Source:
https://scmp.com/news/hong-kong/article/1116878/mainland-tourists-lift-hong-kong-arrivals-numbers
Hong Kong

Mainland tourists lift Hong Kong arrivals numbers

Mainland visitors shop at luxury retailers in Tsim Sha Tsui. Photo: Nora Tam

Tourist arrivals this year far exceeded the Tourism Board's predictions, hitting 46 million by the middle of last month, thanks to a 24 per cent increase in mainland visitors, the board said yesterday.

From January to mid-December, the number of visitors rose 16 per cent over the same period last year, board chairman James Tien Pei-chun told a radio programme. In all of 2011, 42 million arrivals were recorded.

The 16 per cent increase was almost triple the board's prediction of 5.5 per cent.

Its conservative estimate was based on the World Tourism Organisation's grim outlook of growth of between 3 per cent and 4 per cent due to global financial instability.

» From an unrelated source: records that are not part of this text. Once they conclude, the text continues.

{"formula": "CaMn2F6", "sg": "P42/mnm", "xc": "r²SCAN", "modulus of rigidity (G) [GPa]": 27, "E [GPa]": 74}
{"formula": "SrCu2GeSe4", "sg": "Ama2, #40", "xc": "DD-r²SCANH with spin-orbit coupling", "offset of the lowest direct gap above the band gap computed with DD-r²SCANH [eV]": 0.14}
{"formula": "GdV2O4 (gadolinium vanadium oxide)", "sg": "I41/amd, #141", "case": "(112) face", "xc": "r²SCAN", "surface energy σ [J/m2]": 1.6}
{"formula": "ordered Cs0.75Na0.25O2", "sg": "I-42m, #121", "xc": "r²SCAN+rVV10", "ρ_calc [g/cc]": 3.71, "signed distance to the hull of all other phases (positive above) [meV per atom]": 46, "E_coh [eV atom⁻¹]": 3.13}
{"formula": "Zr2CN", "sg": "R-3m, #166", "case": "(10-14) face", "xc": "r²SCAN", "surface energy σ [J/m2]": 1.6}
{"formula": "Nb5Ge3B", "sg": "P63/mcm, #193", "case": "(0001) face", "xc": "the study of adsorption in HSE06+D4 (starting from r²SCAN's structures)", "ΔE_ads of N (HSE06-D4) [eV]": -1.91}
{"formula": "TbH2Br", "sg": "R-3m, #166", "xc": "r²SCAN+rVV10", "atomic volume [Å³ per atom]": 16}
{"formula": "ordered AgGaSe0.5S1.5", "sg": "C2, #5", "xc": "DD-RSH-CAM with spin-orbit coupling", "calculated band gap Eg [eV]": 2.5}
{"formula": "AgZn2GaO4 (silver zinc gallium oxide)", "sg": "I-42m, #121", "case": "(101) face", "xc": "r²SCAN", "adsorption energy of CO at a cation site [eV]": -1.02}
{"formula": "BaSb2O(BO3)2", "sg": "P63/m, #176", "xc": "r²SCAN+rVV10", "atomic volume [Å³ per atom]": 14}
{"formula": "AlVO4 (aluminum vanadium oxide)", "sg": "P-1, #2", "case": "(01-1) face", "xc": "r²SCAN", "valence band maximum below the vacuum level [eV]": 7.2}
{"formula": "TiNb4In", "sg": "Cm", "xc": "r²SCAN", "calculated band gap Eg [eV]": 0.0}
{"formula": "Mg7NbO6(O2)5", "sg": "R3, #146", "xc": "HSE06", "calculated band gap Eg [eV]": 3.3}
{"formula": "AlB2-type YSi2", "case": "(10-11) face", "xc": "r²SCAN", "H adsorption energy (r2SCAN) [eV]": -0.01}
{"formula": "Sc2Ge (scandium germanide)", "sg": "Pnma, #62", "case": "(103) face", "xc": "r²SCAN+rVV10", "work function Φ [eV]": 3.5}
{"formula": "LuAl3C3 (lutetium aluminum carbide)", "sg": "P63/mmc, #194", "xc": "r²SCAN", "ΔHf [eV atom⁻¹]": -0.5}
{"formula": "Nb-Ni-Al compound NbNiAl", "sg": "Amm2, #38", "case": "(010) face", "xc": "r²SCAN", "surface energy σ [J/m2]": 2.4}
{"formula": "wurtzite GaN", "sg": "P63mc", "xc": "r²SCAN", "flatness of the crystal's equilibrium form": 1, "fractional area of the dominant set of symmetry-equivalent faces on the Wulff polyhedron [%]": 38, "surface energy weighted by Wulff facet area fractions [J/m2]": 2.135, "formation energy ΔEf for a 5 nm crystallite [eV atom⁻¹]": -0.458}
{"formula": "Ta-Mn-Pt compound TaMnPt2", "sg": "P4/mmm, #123", "xc": "r²SCAN", "atomic volume [Å³ per atom]": 15}
{"formula": "KCu2NbS4", "sg": "Ama2", "case": "neutral Cu vacancy", "xc": "r²SCAN", "total magnetic moment change ΔM upon vacancy formation [μB]": 0.00}
{"formula": "MnNbOF5·4H2O", "sg": "P21, #4", "xc": "r²SCAN+U+rVV10", "minimum anti-site pair energy [eV]": 2.39}
{"formula": "alpha-MnMoO4", "sg": "C2/m", "xc": "HSE06", "calculated direct band gap [eV]": 3.24, "calculated E_gap with SO coupling [eV]": 3.21}
{"formula": "tetragonal BaO2", "sg": "I4/mmm, #139", "case": "(110) face", "xc": "the study of adsorption in HSE06+D4 (starting from r²SCAN's structures)", "ΔE_ads of F (HSE06-D4) [eV]": 0.54}
{"formula": "ordered In0.25Ga0.75N", "sg": "Cm, #8", "experiment": "In0.25Ga0.75N (alloy, P63mc): band gap 2.55 eV (film, 105 nm, 295 K, optical transmission)", "xc": "HSE06", "calculated direct band gap [eV]": 2.22, "calculated E_gap with SO coupling [eV]": 2.22}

Even that prediction proved optimistic for visitors from outside China. Short-haul arrivals from within the region fell by less than 1 per cent, compared with a projected growth rate of 3.1 per cent. From the rest of the world, visitor numbers also fell by less than 1 per cent.

Mainland visitors increased 24 per cent to reach 33 million by mid-December, Tien said, when 7.6 per cent growth had been expected.

"About half [of the mainlanders] are same-day visitors," he said. "Parallel traders could be included." He made a personal estimate that parallel traders, who made several trips per day, accounted for as many as one million of the mainland arrivals.

To combat parallel trading, Tien said he proposed to the government in August that holders of multiple-entry permits should be restricted to one return trip per day between Shenzhen and Hong Kong.

The suggestion was not accepted, but now mainland authorities were considering similar measures, he said.

As for this year, Tien said he expected continued growth from mainland China but not from Europe or the United States.